### WORK REQUIRED
Use the article on the deserted homes of Marawi to answer these questions.
1. On what date did the gunmen go on a rampage?
2. What materials is Rasmia Abdullah's house made of?
3. What kind of farmer is Amerodin Esmayatin?

### SELECTED TEXT
Content starts

MARAWI CITY – A dusty teddy bear strewn on the floor, family photos on a wall, and dried underwear on a clothesline are among the few remnants of life in deserted homes here left in ruins by war.

A dog eats the carcass of a cat on a street littered with rubbish where soldiers patrol, while military planes and helicopters continue the relentless bombing of Islamist militants hidden in other homes a kilometer away.

Nearly all of the 200,000 residents here have fled since hundreds of gunmen linked to the Islamic State group went on a rampage on May 23, triggering a conflict that has destroyed entire districts and left the others vulnerable to looting.

Marawi has long been the Islamic cultural and commercial capital of the mainly Catholic Philippines, with a lake and cool mountain air making it a popular summer retreat, but parts now resemble the war-ravaged Syrian city of Aleppo.

Its residents are left in torment in nearby evacuation centers or friends’ homes, waiting for the fighting to end and find out what has become of their homes.

“Maybe there is nothing left. Our home may have been reduced to ashes. We heard our village was bombed and our house is just made of wood and bamboo,” Rasmia Abdullah, 24, told AFP with watering eyes in a crowded gym close to this city.

“It’s very painful because we were already rebuilding our house after a fire when the war broke out. Now we really have nothing.”

The war has also ended all types of business here – a city renowned for its traders – and locals fear looting has stripped well-off homes that were known to keep vaults of cash, jewelry, and heirlooms.

But the impact is hardest on poor residents such as Abdullah, a mother-of-three and a banana and rice cake vendor, who fled Marawi with only the clothes on her back and leaving her wares to rot.

“If I could only save the machine I used to make rice cakes, I would do that to make a living. It pains me that the city I grew up in, all I worked for was gone and I don’t know how to bring it back,” she said.

In the schools and gymnasiums being used as evacuation centers, residents’ trauma is compounded by not knowing what has happened to their homes.

Vegetable farmer Amerodin Esmayatin, 35, said his cousins had told him that his house was first looted and later on bombed. “We were already fleeing for our lives and yet people still took the little we had,” Esmayatin told AFP in a displacement camp where he and his family of five were staying.

Content ends

### RECORDED INFORMATION
Content starts

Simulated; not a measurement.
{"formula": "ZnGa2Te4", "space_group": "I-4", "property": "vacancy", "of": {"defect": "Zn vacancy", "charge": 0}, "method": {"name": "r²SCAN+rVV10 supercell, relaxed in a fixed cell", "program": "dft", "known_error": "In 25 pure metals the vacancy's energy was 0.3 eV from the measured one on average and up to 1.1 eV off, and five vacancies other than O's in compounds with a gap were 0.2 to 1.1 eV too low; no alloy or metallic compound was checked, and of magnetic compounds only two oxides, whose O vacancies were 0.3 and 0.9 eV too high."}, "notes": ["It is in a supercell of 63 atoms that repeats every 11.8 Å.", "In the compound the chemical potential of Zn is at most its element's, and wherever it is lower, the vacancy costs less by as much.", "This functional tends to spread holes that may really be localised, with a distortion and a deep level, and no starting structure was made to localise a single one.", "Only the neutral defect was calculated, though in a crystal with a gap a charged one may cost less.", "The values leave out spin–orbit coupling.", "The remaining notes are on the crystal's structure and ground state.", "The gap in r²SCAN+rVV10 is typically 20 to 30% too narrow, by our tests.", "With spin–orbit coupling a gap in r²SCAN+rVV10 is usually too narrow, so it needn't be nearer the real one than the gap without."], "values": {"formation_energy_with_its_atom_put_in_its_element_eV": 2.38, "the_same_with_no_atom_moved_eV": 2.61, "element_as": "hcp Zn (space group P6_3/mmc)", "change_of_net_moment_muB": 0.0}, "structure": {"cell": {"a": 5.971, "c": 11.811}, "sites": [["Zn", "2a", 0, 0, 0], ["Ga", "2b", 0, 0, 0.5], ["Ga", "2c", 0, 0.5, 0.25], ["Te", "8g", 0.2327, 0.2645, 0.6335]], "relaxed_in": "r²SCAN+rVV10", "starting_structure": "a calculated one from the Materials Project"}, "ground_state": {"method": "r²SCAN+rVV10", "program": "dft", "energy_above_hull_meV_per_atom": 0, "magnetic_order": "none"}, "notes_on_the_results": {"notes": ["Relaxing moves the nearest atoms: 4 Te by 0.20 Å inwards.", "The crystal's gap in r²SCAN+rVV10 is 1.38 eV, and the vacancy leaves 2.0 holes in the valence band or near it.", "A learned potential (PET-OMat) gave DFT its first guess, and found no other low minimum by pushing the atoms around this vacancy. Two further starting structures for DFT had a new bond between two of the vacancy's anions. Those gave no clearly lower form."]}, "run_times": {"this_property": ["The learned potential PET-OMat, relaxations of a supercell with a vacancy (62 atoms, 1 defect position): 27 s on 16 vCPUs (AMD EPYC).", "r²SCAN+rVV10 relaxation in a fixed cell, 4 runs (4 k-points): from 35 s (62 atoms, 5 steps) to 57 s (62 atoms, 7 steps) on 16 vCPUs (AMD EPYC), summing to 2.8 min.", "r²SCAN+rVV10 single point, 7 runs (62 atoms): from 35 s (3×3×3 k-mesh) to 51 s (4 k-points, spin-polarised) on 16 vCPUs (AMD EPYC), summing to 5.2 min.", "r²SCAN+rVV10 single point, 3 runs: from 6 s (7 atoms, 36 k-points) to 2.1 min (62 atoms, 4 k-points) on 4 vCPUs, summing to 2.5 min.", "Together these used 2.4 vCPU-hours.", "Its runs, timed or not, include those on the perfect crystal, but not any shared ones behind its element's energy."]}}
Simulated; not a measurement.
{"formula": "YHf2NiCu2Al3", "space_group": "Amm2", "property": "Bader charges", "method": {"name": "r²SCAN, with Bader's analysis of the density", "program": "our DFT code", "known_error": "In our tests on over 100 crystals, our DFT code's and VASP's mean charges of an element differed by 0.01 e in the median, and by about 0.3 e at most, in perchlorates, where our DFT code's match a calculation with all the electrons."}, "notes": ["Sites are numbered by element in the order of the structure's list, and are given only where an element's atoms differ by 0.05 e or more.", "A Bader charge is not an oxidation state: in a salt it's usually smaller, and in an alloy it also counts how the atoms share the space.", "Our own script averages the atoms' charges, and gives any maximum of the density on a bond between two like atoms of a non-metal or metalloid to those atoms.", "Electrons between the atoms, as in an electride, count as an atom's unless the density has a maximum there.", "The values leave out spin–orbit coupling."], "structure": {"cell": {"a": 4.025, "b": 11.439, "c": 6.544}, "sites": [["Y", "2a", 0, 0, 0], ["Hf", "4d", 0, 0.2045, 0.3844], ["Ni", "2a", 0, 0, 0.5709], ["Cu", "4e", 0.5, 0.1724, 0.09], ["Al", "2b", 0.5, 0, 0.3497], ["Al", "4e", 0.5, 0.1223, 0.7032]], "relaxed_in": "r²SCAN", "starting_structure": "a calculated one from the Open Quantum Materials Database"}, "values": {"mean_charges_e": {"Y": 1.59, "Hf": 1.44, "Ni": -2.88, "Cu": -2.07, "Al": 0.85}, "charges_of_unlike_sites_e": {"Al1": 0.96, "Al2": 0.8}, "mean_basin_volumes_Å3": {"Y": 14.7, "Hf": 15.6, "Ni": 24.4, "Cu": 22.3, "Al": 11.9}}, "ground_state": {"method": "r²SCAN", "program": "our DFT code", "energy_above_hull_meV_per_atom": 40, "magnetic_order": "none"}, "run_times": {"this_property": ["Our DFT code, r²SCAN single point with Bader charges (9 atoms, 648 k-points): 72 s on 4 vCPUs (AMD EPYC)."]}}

Content ends

### OUTPUT FOR THIS TASK
1. May 23
2. Wood and bamboo
3. A vegetable farmer